Yep, this is truly Indian Summer. The temperature around here has been really unseasonally warm, for at least the last week. Usually, this time in October, we expect temps in the upper 60's or lower 70's at best, often cooler. All this last week, though it has been in the upper 80's. Of course, the warm weather wont last, so I have been doing my best to get done what I can in the garden. The warm temps have fooled some of the plants, though, into putting out more blossoms and fruit, so I hesitate to rip them up yet. I put a Rose of Sharon in last fall, and I wasn't expecting it to bloom until next year, but guess what? It has blooms. I might be mistaken, but isn't Rose of Sharon a spring blooming shrub? The zucchini is still (of course) putting out more fruit. It takes a hard frost to kill that. I was all set to yank up the cucumber vines, until I discovered more blooms and tiny cukes on them. I had harvested all the ripe butternut squash, and was going to pull those vines, too, but it also had tiny baby squash and more blooms. The few green bean plants I hadn't pulled yet are setting more blossoms, too. So, as an experiment, I think I'll leaves these be for now, and see how far they get before a frost hits them.

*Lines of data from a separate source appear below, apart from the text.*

Ti -4.888 -8.899 2.133
O 6.105 -8.826 2.122
Be 1.666 -5.37 2.119
O 2.293 -3.85 2.11
O -1.796 -1.395 2.137
O -4.255 -7.189 2.194
Be -2.645 -7.115 2.168
Ti 0.765 -2.93 2.18
O -2.085 -8.647 2.343
O -0.047 -4.808 2.311
O 2.264 -8.61 2.378
O 0.083 -9.844 3.407
O 2.121 -6.142 3.427
O -2.241 -11.057 3.491
O -2.168 -6.213 3.495
O 1.825 -13.392 3.637
Ti -1.081 -12.464 3.588
Be -1.534 -9.562 3.554
Be 2.694 -7.683 3.64
O 4.325 -7.502 3.642
Ti 4.908 -5.794 3.624
O -2.071 -3.621 3.625
O 4.316 -2.87 3.584
O -6.081 -5.924 3.664
Be -1.114 -4.973 3.663
Ti -3.847 -3.902 3.708
Be 1.547 -12.526 5.035
O 2.232 -11.048 4.978
Ti 1.022 -9.712 5.008
O -1.723 -8.838 5.034
O -4.354 -7.554 5.046
Ti -2.55 -7.213 5.016
Ti 1.578 -5.323 5.013
O -0.248 -5.244 4.997
O 2.11 -3.589 4.996
Be 3.742 -3.422 5.011
O -0.112 -12.32 5.144
O 2.055 -8.199 5.065
O 4.289 -5.009 5.188
O -4.464 -4.928 5.375
Be -1.408 -9.579 6.489
Be 2.52 -7.559 6.516
Be -1.048 -5.098 6.451
O 0.198 -9.727 6.639
O -2.115 -6.375 6.564
O 1.955 -6.062 6.626
O -3.999 -4.392 6.614
O -1.886 -8.724 7.785
O -0.147 -5.18 7.809
O 2.073 -8.32 7.89
Be -2.525 -7.239 7.899
Be 1.45 -5.255 7.924
Be 1.151 -9.673 7.953

O in place of one Be atom (Be23O49Ti12, charge -1, atomic moments summing to 0.9 μB), loosely relaxed in r2SCAN:
84
Lattice="0 -7.4146 -5.7595 6.4212 -3.7073 5.7595 -6.4212 -3.7073 5.7595" pbc="T T T"
O 1.662 -8.14 -3.373
Be -1.422 -9.567 -2.163
Be -1.123 -5.105 -2.199
O -2.08 -6.411 -2.076
O 0.18 -9.798 -2.012
Be 2.57 -7.449 -2.025
O 1.918 -6.049 -1.993
O -1.944 -8.72 -0.91
O 2.135 -8.412 -0.842
Be -2.558 -7.248 -0.756
O -0.203 -5.099 -0.847
Be 1.13 -9.697 -0.708
Be 1.413 -5.296 -0.698
O 0.036 -2.49 0.503
O -1.844 -11.178 0.639
O 4.261 -9.957 0.564
O -4.364 -9.611 0.587
Ti -1.525 -9.5 0.709
O 0.363 -9.501 0.728
Be 5.33 -8.664 0.729
O 4.346 -7.335 0.721
O -2.065 -6.574 0.698
O 1.743 -6.073 0.745
Ti -1.084 -5.034 0.727
O -2.268 -3.664 0.708
Be -1.59 -2.168 0.702
Ti 2.57 -7.707 0.778
O 2.041 -11.158 2.142
Ti 3.834 -10.874 2.119
Be 1.082 -9.814 2.137
Ti -4.866 -8.931 2.132
O 6.119 -8.838 2.136
Be -2.626 -7.148 2.137
Be 1.595 -5.274 2.148
Ti 0.966 -2.588 2.09
O -1.767 -1.4 2.126
O -4.252 -7.205 2.168
O 2.303 -3.815 2.165
O -2.138 -8.71 2.311
O -0.023 -4.816 2.27
O 2.185 -8.579 2.363
O 0.049 -9.847 3.425
O -2.037 -6.286 3.407
O 2.124 -6.114 3.437
O -2.284 -11.062 3.543
O 1.771 -13.372 3.643
Ti -1.08 -12.432 3.589
Be -1.596 -9.548 3.578
Be 2.656 -7.678 3.634
O 4.276 -7.55 3.614
Ti 4.863 -5.836 3.598
Be -1.049 -4.966 3.602
O -2.007 -3.662 3.568
Ti -3.813 -3.903 3.669
Be -5.336 -6.215 4.947
O -4.212 -5.081 4.928
Be 1.543 -12.581 5.041
O 2.24 -11.078 4.988
Ti 1.04 -9.735 4.993
O -1.813 -8.776 5.014
Ti -2.623 -7.1 4.974
Ti 1.593 -5.293 5.027
O -0.22 -5.219 4.993
O 2.146 -3.566 5.039
Be 3.771 -3.42 5.013
O 2.052 -8.201 5.054
O -4.398 -7.536 5.074
O -0.124 -12.304 5.159
O 4.298 -5.006 5.172
Be -1.441 -9.534 6.44
Be -1.062 -5.113 6.436
Be 2.536 -7.559 6.515
O 0.174 -9.717 6.583
O -2.026 -6.442 6.556
O 1.963 -6.051 6.636
O -3.96 -5.059 7.256
O -1.907 -8.738 7.771
O 2.059 -8.347 7.832
O -0.156 -5.128 7.799
Be 1.141 -9.676 7.918
Be -2.517 -7.251 7.889
Be 1.444 -5.257 7.959
O 0.243 -9.731 9.32
O -2.081 -6.56 9.346

O in place of one Be atom (Be23O49Ti12, charge -3, atomic moments summing to 0.8 μB), loosely relaxed in r2SCAN:
84
Lattice="0 -7.4146 -5.7595 6.4212 -3.7073 5.7595 -6.4212 -3.7073 5.7595" pbc="T T T"
O -1.724 -8.803 -3.589
O 2.034 -8.387 -3.43
Be 2.582 -7.626 -2.151
Be -1.11 -4.964 -2.172
Be -1.473 -9.628 -2.12
O 0.146 -9.801 -1.962
O -2.078 -6.334 -2.039
O 1.918 -6.18 -2.028
O -1.941 -8.705 -0.879
O 2.163 -8.445 -0.794
O -0.171 -5.123 -0.836
Be 1.124 -9.694 -0.676
Be -2.528 -7.221 -0.723
Be 1.434 -5.4 -0.716
O 0.093 -2.478 0.51
O 4.259 -9.94 0.606
O -4.358 -9.654 0.559
O -1.857 -11.178 0.728
Ti -1.507 -9.498 0.74
Be 5.356 -8.644 0.75
O 4.399 -7.309 0.743
O -2.024 -6.579 0.726
Be -1.532 -2.163 0.727
O 0.379 -9.489 0.782
Ti 2.625 -7.7 0.789
O 1.736 -6.102 0.771
Ti -1.042 -5.023 0.75
O -2.22 -3.647 0.779
Ti -4.845 -9.023 2.132
O 6.141 -8.837 2.149
O -4.179 -7.305 2.117
O -4.267 -4.719 2.096
O 2.245 -3.776 2.143
O 2.079 -11.124 2.167
Ti 3.879 -10.856 2.168
Be 1.133 -9.761 2.183
Be -2.567 -7.186 2.165
Be 1.554 -5.239 2.168
Ti 1.036 -2.381 2.165
O -2.088 -8.747 2.346
O -0.08 -4.909 2.315
O 2.27 -8.537 2.4
O -2 -6.353 3.43
O 0.116 -9.767 3.475
O -6 -6.314 3.549
O 2.052 -6.092 3.464
Ti -1.084 -12.501 3.64
O -2.202 -11.073 3.638
Be -1.12 -4.976 3.629
O -2.141 -3.694 3.644
O 4.258 -2.868 3.647
O 1.884 -13.293 3.657
Be -1.558 -9.534 3.663
Be 2.795 -7.562 3.66
O 4.391 -7.355 3.666
Ti 5.143 -5.554 3.69
Ti -4.012 -3.971 3.769
Be 1.577 -12.554 5.043
O 2.261 -11.039 5.024
Ti 1.106 -9.652 5.025
Ti -2.65 -7.015 5.046
Be -5.249 -6.333 5.009
O -3.991 -5.319 4.993
O -0.255 -5.216 5.046
O -1.777 -8.729 5.069
O 2.158 -8.149 5.089
O -4.348 -7.677 5.091
Ti 1.57 -5.315 5.065
O 2.105 -3.581 5.093
Be 3.726 -3.441 5.08
O -0.098 -12.325 5.183
O 4.237 -5.004 5.259
Be -1.414 -9.49 6.483
Be -1.074 -5.11 6.509
O 0.226 -9.692 6.609
Be 2.604 -7.546 6.585
O -2.042 -6.403 6.657
O 1.952 -6.071 6.688
O -1.895 -8.711 7.824
Be 1.245 -9.772 7.913
Be -2.59 -7.242 7.928
O -0.128 -5.105 7.856
Be 1.48 -5.232 7.997
O 0.188 -7.927 9.728

O in place of one Ti atom (Be24O49Ti11, charge +2, atomic moments summing to 3.4 μB), relaxed in r2SCAN:
84
Lattice="0 -7.4146 -5.7595 6.4212 -3.7073 5.7595 -6.4212 -3.7073 5.7595" pbc="T T T"
O -1.793 -8.77 -3.599
O -0.319 -5.236 -3.639
Be -1.418 -9.517 -2.167
Be 2.598 -7.434 -2.179
Be -1.148 -5.137 -2.201
O 0.228 -9.673 -1.996
O -2.162 -6.399 -2.041
Be 1.391 -5.199 -0.904
O -0.193 -5.129 -0.873
O -1.905 -8.733 -0.833
Be -2.57 -7.266 -0.719
Be 1.042 -9.811 -0.611
O 1.91 -8.127 -0.643
O 4.274 -10.011 0.531
O -4.257 -9.856 0.54
O 1.737 -7.474 0.531
O 1.914 -6.104 0.517
O 0.102 -2.382 0.61
Be 5.398 -8.905 0.682
O -2.116 -6.576 0.715
Ti -1.097 -5.058 0.715
O -2.222 -3.642 0.72
Be -1.552 -2.136 0.745
Be -3.709 -11.423 0.752
O -2.094 -11.26 0.793
O 0.284 -9.697 0.786
Ti -1.551 -9.53 0.764
Ti -4.904 -8.982 2.026
Ti 3.776 -10.845 2.113
O -4.298 -7.287 2.131
Be -2.656 -7.14 2.147
O 2.219 -3.808 2.126
O -4.254 -11.974 2.234
O 2.013 -11.277 2.15
Be 1.063 -9.969 2.171
Be 1.548 -5.263 2.212
Ti 1.101 -2.351 2.166
O -2.086 -8.711 2.336
O -0.059 -5.047 2.251
O 2.288 -8.858 2.493
O -2.207 -6.202 3.432
O 2.064 -6.173 3.417
O 0.058 -9.943 3.492
O 4.328 -7.527 3.516
Ti -1.079 -12.482 3.629
O -4.5 -9.733 3.622
Be 2.703 -7.69 3.582
O -6.094 -5.913 3.622
Ti 4.92 -5.812 3.608
Be -1.06 -4.994 3.591
Ti -3.742 -4.035 3.606
O -1.969 -3.636 3.59
O 4.281 -2.846 3.591
Be -1.556 -9.535 3.659
O -2.259 -11.045 3.817
Be 1.613 -12.746 4.973
O 2.227 -11.213 5.024
Ti 1.123 -9.788 4.987
O -1.782 -8.701 5.032
O 2.145 -8.281 5.027
O -4.416 -7.476 5.049
Ti -2.642 -7.064 5.016
Ti 1.551 -5.308 5.01
O -0.278 -5.188 5.027
O 2.123 -3.551 5.036
Be 3.756 -3.451 5.015
Be -5.324 -6.102 5.06
O -0.039 -12.543 5.153
O 4.294 -5.03 5.161
O -4.162 -4.913 5.208
O -1.695 -11.03 6.377
Be -1.408 -9.338 6.443
Be 2.592 -7.592 6.466
Be -1.107 -5.131 6.488
O 0.162 -9.721 6.596
O -2.114 -6.401 6.612
O 1.911 -6.128 6.574
O -1.93 -8.718 7.786
O 2.113 -8.436 7.767
O -0.18 -5.164 7.828
Be -2.592 -7.24 7.918
Be 1.441 -5.367 7.93
Be 1.153 -9.713 7.956
O 1.857 -6.107 9.343

O in place of one Ti atom (Be24O49Ti11, charge -2), loosely relaxed in r2SCAN:
84
Lattice="0 -7.4146 -5.7595 6.4212 -3.7073 5.7595 -6.4212 -3.7073 5.7595" pbc="T T T"
O -1.853 -8.727 -3.55
O 2.107 -8.309 -3.557
Be 2.592 -7.522 -2.155
Be -1.184 -5.068 -2.224
Be -1.424 -9.429 -2.134
O -1.961 -6.448 -1.971
O 1.855 -6.086 -2.03
O 0.244 -9.546 -1.922
O -0.245 -4.808 -1.02
O 2.404 -8.399 -0.787
O -1.893 -8.71 -0.747
Be -2.488 -7.21 -0.669
Be 1.283 -5.219 -0.723
Be 1.235 -9.654 -0.592
O 2.898 -7.587 0.347
O 4.372 -7.479 0.43
O 4.286 -10.108 0.581
O -4.354 -9.835 0.611
O 0.114 -2.358 0.618
Be 5.284 -8.852 0.664
O -2.008 -6.505 0.745
O 1.061 -5.77 0.727
Ti -0.818 -5.068 0.729
Be -3.764 -11.404 0.78
O -2.122 -11.24 0.763
O 0.368 -9.622 0.778
Ti -1.459 -9.536 0.788
O -2.131 -3.673 0.791
Be -1.579 -2.147 0.81
O 1.936 -11.352 2.092
Ti -4.942 -8.984 2.143
O 6.076 -8.85 2.077
O -4.275 -7.285 2.124
Be -2.628 -7.085 2.127
Be 1.411 -5.236 2.145
Ti 3.639 -10.704 2.225
Be 1.125 -9.936 2.195
O 2.264 -3.789 2.165
Ti 1.051 -2.431 2.218
O -2.046 -8.653 2.313
O -0.099 -4.63 2.493
O 2.327 -9.07 2.673
O 4.239 -7.504 3.439
O 1.937 -6.201 3.403
O -2.244 -11.032 3.498
O 0.034 -9.933 3.467
Be 2.641 -7.779 3.51
O -2.189 -6.166 3.454
Ti -1.129 -12.474 3.623
Be -1.559 -9.571 3.598
Ti 4.907 -5.848 3.583
Ti -3.795 -4.008 3.622
O 4.334 -2.925 3.601
Be -1.105 -4.854 3.676
O -2.052 -3.541 3.723
Ti 1.182 -9.749 4.913
Be 1.564 -12.703 5.017
O 2.283 -11.199 5.008
O -1.818 -8.784 4.996
O -4.383 -7.442 5.011
Ti -2.619 -7.134 4.997
Be -5.334 -6.096 5.048
Ti 1.518 -5.342 4.998
O 2.123 -3.604 5.02
Be 3.762 -3.513 5.045
O -0.082 -12.497 5.142
O 2.183 -8.237 5.073
O -0.322 -5.178 5.089
O 4.293 -5.085 5.158
O -4.226 -4.854 5.21
Be -1.452 -9.594 6.372
O 0.184 -9.778 6.489
Be 2.696 -7.601 6.477
Be -1.157 -5.135 6.499
O -2.129 -6.432 6.598
O 1.913 -6.165 6.569
O -1.927 -8.798 7.725
O 2.137 -8.433 7.775
O -0.224 -5.214 7.823
Be 1.139 -9.703 7.854
Be -2.574 -7.299 7.905
Be 1.404 -5.399 7.905
O 0.329 -9.598 9.334
O 1.786 -6.099 9.37

O in place of one Ti atom (Be24O49Ti11, charge -4), loosely relaxed in r2SCAN:
84
Lattice="0 -7.4146 -5.7595 6.4212 -3.7073 5.7595 -6.4212 -3.7073 5.7595" pbc="T T T"
O -0.246 -5.325 -3.656
O -1.928 -8.759 -3.544
Be -1.544 -9.589 -2.177
Be -1.141 -5.07 -2.224
Be 2.535 -7.548 -2.088
O -1.969 -6.428 -1.992
O 1.921 -6.059 -1.887
O 2.024 -8.879 -1.54
O -0.249 -4.795 -1.003
Be 1.144 -9.899 -0.767
O -1.923 -8.728 -0.832
Be -2.503 -7.219 -0.7
Be 1.285 -5.166 -0.703
O -4.193 -9.672 0.457
O 4.222 -10.064 0.59
Be -3.743 -11.235 0.67
O -2.075 -11.222 0.721
O 0.361 -9.631 0.702
Ti -1.466 -9.505 0.737
Be 5.321 -8.81 0.719
O 4.611 -7.374 0.725
O 1.061 -5.704 0.729
O -2.02 -6.607 0.757
Ti -0.836 -5.13 0.762
O -2.087 -3.687 0.798
O 0.185 -2.27 0.788
Be -1.473 -2.17 0.831
O 3.161 -7.326 0.993
O -4.229 -4.787 2.014
O -4.434 -11.521 2.056
O 1.92 -11.266 2.109
O -4.32 -7.402 2.129
Ti 3.66 -10.761 2.212
Be 1.085 -9.881 2.16
Ti -4.852 -9.185 2.16
Be -2.683 -7.184 2.153
Be 1.377 -5.157 2.152
O 2.211 -3.665 2.216
O -2.11 -8.757 2.317
O -0.209 -4.93 2.522
Ti 1.222 -2.135 2.47
Be 2.863 -7.534 2.579
O 2.206 -8.981 2.805
O 2.068 -6.151 3.233
O 4.33 -7.493 3.348
O -0.007 -9.907 3.437
O -2.251 -6.306 3.487
O 1.739 -13.432 3.607
O -2.275 -11.101 3.643
Be -1.582 -9.626 3.635
O -6.039 -5.844 3.611
Ti 4.966 -5.827 3.585
Ti -3.963 -3.992 3.622
Ti -1.131 -12.507 3.674
Be -1.191 -5.001 3.697
O -2.2 -3.679 3.712
O 4.344 -2.964 3.657
O -0.013 -2.539 3.749
Ti 1.301 -9.493 4.73
O 2.289 -11.049 4.943
Be 1.582 -12.553 5
O -1.807 -8.803 5.029
Ti 1.519 -5.672 4.972
O 2.073 -3.892 5.044
O -4.392 -7.396 5.082
Ti -2.618 -7.176 5.07
O -0.342 -5.38 5.098
Be 3.702 -3.587 5.068
O -0.08 -12.499 5.179
O 1.989 -7.895 5.179
Be -5.329 -6.051 5.191
O 4.404 -5.102 5.19
O -4.257 -4.799 5.247
O 0.313 -9.679 6.41
Be -1.298 -9.571 6.422
Be -1.156 -5.156 6.515
Be 2.717 -7.532 6.558
O -2.188 -6.387 6.662
O 1.987 -6.105 6.714
Be 1.19 -9.76 7.776
O -1.839 -8.712 7.761
O -0.244 -5.182 7.842
Be 1.385 -5.31 7.918
Be -2.596 -7.286 7.957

The compost area that I emptied last week was filled again this weekend with chipped and shredded tree trimmings. We plan to use this as mulch after I pull up the plants. I also got a lot of yard cleaning done. I am still wondering how I am going to go about setting up my "rain garden". Hubby is on overtime, 12 hrs. p/day and the days are getting shorter so it is already dark when he gets home, so I can't count on help during the week. He apparently made other plans for the coming weekend, so I don't think we will get a chance to start it then, either. I suppose I will have to try to get what I can ready, the plants are ordered and on the way.
Well, It's been a week since my last blog. I have been one busy bee, I managed to can my beets, bake a couple batches of zucchini bread, make my salsa, empty the compost pile, keep up with the vegetables and run all my errands that had to be done. Whew! And dinner with the in-laws was very nice. I sent home some zucchini with them, and they brought me some fresh apples.
It has been rainy the last couple of days, so I haven't been able to spend as much time in the garden as I would have liked lately. But all that rain seems to have extended the life of my tomato plants - can you believe they are putting out still more blossoms?!? The rain seems to have revived some of my green bean plants, too. I still have quite a few hot peppers and the zucchini shows no signs of giving up any time soon.
I am getting anxious to get the winter squash. It is such a long wait for those to ripen, and it looks like I will have enough to last me until next year. I also can't hardly wait to dig the sweet potatoes, but the vines are still growing like crazy. You can't tell with those how much you'll get until you dig them. The suspense is driving me up a wall!
We are supposed to have nice, warm weather this coming weekend, so I hope to spend a lot of time out there.